Dear Siblings in Christ,

My thought is that it was a church always decked out in purple. Not because of any association with our connecting purple with penitential but because they had all variety of shades of purple cloth available. Seconds from the owner of the house’s business, for this church was a house church. The first church planted on the European continent.

If this house church followed the general pattern, it would probably surprise us. We think of house churches as a home where a dining room or living room is momentarily rearranged for worship or a bible study.

In the early years of Christianity a House Church was a house that was slowly converted over to be a church in full. Where the nicest bathing room was changed into a baptistry, the largest room transformed into a worship space, where the owner of the house converted the master bedroom into a hostel for pilgrims and the weary. And in this house, I imagine that every weary pilgrim was, for the first time, surrounded by the most royal of purple.

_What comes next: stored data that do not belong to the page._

Properties predicted by machine learning for possibly hypothetical materials (not first-principles results):

| compound | method | remark | hole barrier from the first layer into the second [eV] |
|---|---|---|---|
| AlAs/AlAsP (P fraction 0.6875) heterojunction on AlAs(110) | ML-HSE06 + SOC | this method failed a lab check | 0.21 |
| SiGe (Ge fraction 0.4375)/SiGe (Ge fraction 0.25) heterojunction on Ge(110) | ML-HSE06 + SOC | this method failed a lab check | 0.10 |
| AlGaP (Al fraction 0.5)/AlAsP (P fraction 0.3125) heterojunction on Zn0.625Mg0.375Se(001) | ML-HSE06 + SOC | this method failed a lab check | 0.07 |
| Hg0.125Zn0.875Se/GaAs0.875P0.125 on Zn0.625Cd0.375Se(001) | ML-HSE06 + SOC | this method failed a lab check | -0.74 |
| AlP0.75Sb0.25/Al0.25Ga0.75As0.375P0.625 on In0.4375Al0.5625P(001) | ML-HSE06 + SOC | this method failed a lab check | 0.00 |
| GaAs/InAlP (In fraction 0.625) heterojunction on In0.25Ga0.75As(001) | ML-HSE06 + SOC | this method failed a lab check | 0.69 |
| InAs0.9375Sb0.0625/Al0.6875Ga0.3125Sb on InP(001) | ML-HSE06 + SOC | this method failed a lab check | -0.35 |
| MgS/GaAs0.8125Sb0.1875 on Si0.875Sn0.125(001) | ML-HSE06 + SOC | this method failed a lab check | -2.48 |
| In0.0625Ga0.9375As0.625Sb0.375/Al0.0625Ga0.9375Sb on GaSb(001) | ML-HSE06 + SOC | this method failed a lab check | -0.07 |
| MgS0.75Se0.0625Te0.1875/In0.8125Al0.1875As0.75P0.25 heterojunction on GaAs(001) | ML-HSE06 + SOC | this method failed a lab check | -1.34 |
| In0.6875Ga0.3125As0.5625P0.4375/In0.3125Al0.4375Ga0.25As heterojunction on GaP0.25Sb0.75(001) | ML-HSE06 + SOC | this method failed a lab check | 0.00 |
| AlSb/In0.875Al0.125As0.75Sb0.25 heterojunction on InAs(001) | ML-HSE06 + SOC | this method failed a lab check | 0.03 |
| In0.0625Ga0.9375As/GaP0.8125Sb0.1875 on InAs(110) | ML-HSE06 + SOC | this method failed a lab check | -0.04 |
| AlGaN (Al fraction 0.1875)/InAlN (In fraction 0.3125) heterojunction on AlN(10−10) | ML-HSE06 + SOC | this method failed a lab check | -0.15 |
| In0.5Ga0.5As/In0.125Al0.75Ga0.125As0.875P0.125 on InP(001) | ML-HSE06 + SOC | this method failed a lab check | 0.30 |
| InGaAs (In fraction 0.1875)/Si heterojunction on AlAs0.9375P0.0625(110) | ML-HSE06 + SOC | this method failed a lab check | 0.20 |
| In0.625Al0.375Sb/Al0.125Ga0.875Sb on GaSb(001) | ML-HSE06 + SOC | this method failed a lab check | 0.09 |
| Ge0.90625Sn0.09375/Si0.1875Ge0.8125 on Si(110) | ML-HSE06 + SOC | this method failed a lab check | 0.43 |
| Si0.0625Ge0.9375/Si on GaAs(110) | ML-HSE06 + SOC | this method failed a lab check | 0.57 |
| In0.4375Al0.5625As0.0625P0.4375Sb0.5/GaSb heterojunction on InP(110) | ML-HSE06 + SOC | this method failed a lab check | -0.77 |
| InP/In0.3125Al0.6875As0.6875P0.3125 heterojunction on InP(110) | ML-HSE06 + SOC | this method failed a lab check | -0.11 |
| AlAs0.4375P0.5625/Al0.6875Ga0.3125As0.9375P0.0625 on GaAs(001) | ML-HSE06 + SOC | this method failed a lab check | -0.35 |
| In0.875Ga0.125As0.4375P0.5625/Hg0.3125Mg0.6875Se on ZnTe(001) | ML-HSE06 + SOC | this method failed a lab check | 0.85 |
| CdSe/SiGe (Ge fraction 0.34375) heterojunction on GaAs(110) | ML-HSE06 + SOC | this method failed a lab check | -0.68 |
| AlAs/InGaP (In fraction 0.8125) heterojunction on GaAs(001) | ML-HSE06 + SOC | this method failed a lab check | -0.18 |
| Mg0.25Zn0.75O/Mg0.125Zn0.875O on GaN(10−10) | ML-HSE06 + SOC | this method failed a lab check | -0.12 |
| In0.25Al0.125Ga0.625As/In0.6875Al0.3125P on GaAs(001) | ML-HSE06 + SOC | this method failed a lab check | 0.59 |
| ZnTe/ZnMgTe (Zn fraction 0.9375) heterojunction on MgS0.125Te0.875(001) | ML-HSE06 + SOC | this method failed a lab check | 0.06 |
| Si/In0.4375Al0.5625As on GaAs(110) | ML-HSE06 + SOC | this method failed a lab check | 0.00 |
| In0.6875Al0.25Ga0.0625As/In0.4375Al0.5625As0.375P0.625 heterojunction on InP(001) | ML-HSE06 + SOC | this method failed a lab check | 0.35 |
| AlGaP (Al fraction 0.1875)/HgZnSe (Hg fraction 0.0625) heterojunction on AlAs(001) | ML-HSE06 + SOC | this method failed a lab check | 0.41 |
| In0.75Ga0.25As0.5P0.5/Cd0.5Mg0.5S0.4375Se0.5625 on InP(001) | ML-HSE06 + SOC | this method failed a lab check | 1.25 |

This is my meditation whenever I encounter the story of Lydia of Thyatira, the business woman who traded in purple cloth and provided a home to Paul as he evangelized the area.

A meditation on what it means to first give the seconds one has from one’s work to God but then finds oneself converting one’s house, one’s entire life, to be in service to the worship of God and the community around one.

I hope this meditation will be fruitful for you this day as we celebrate the Lydia and the church she and the women of her household founded.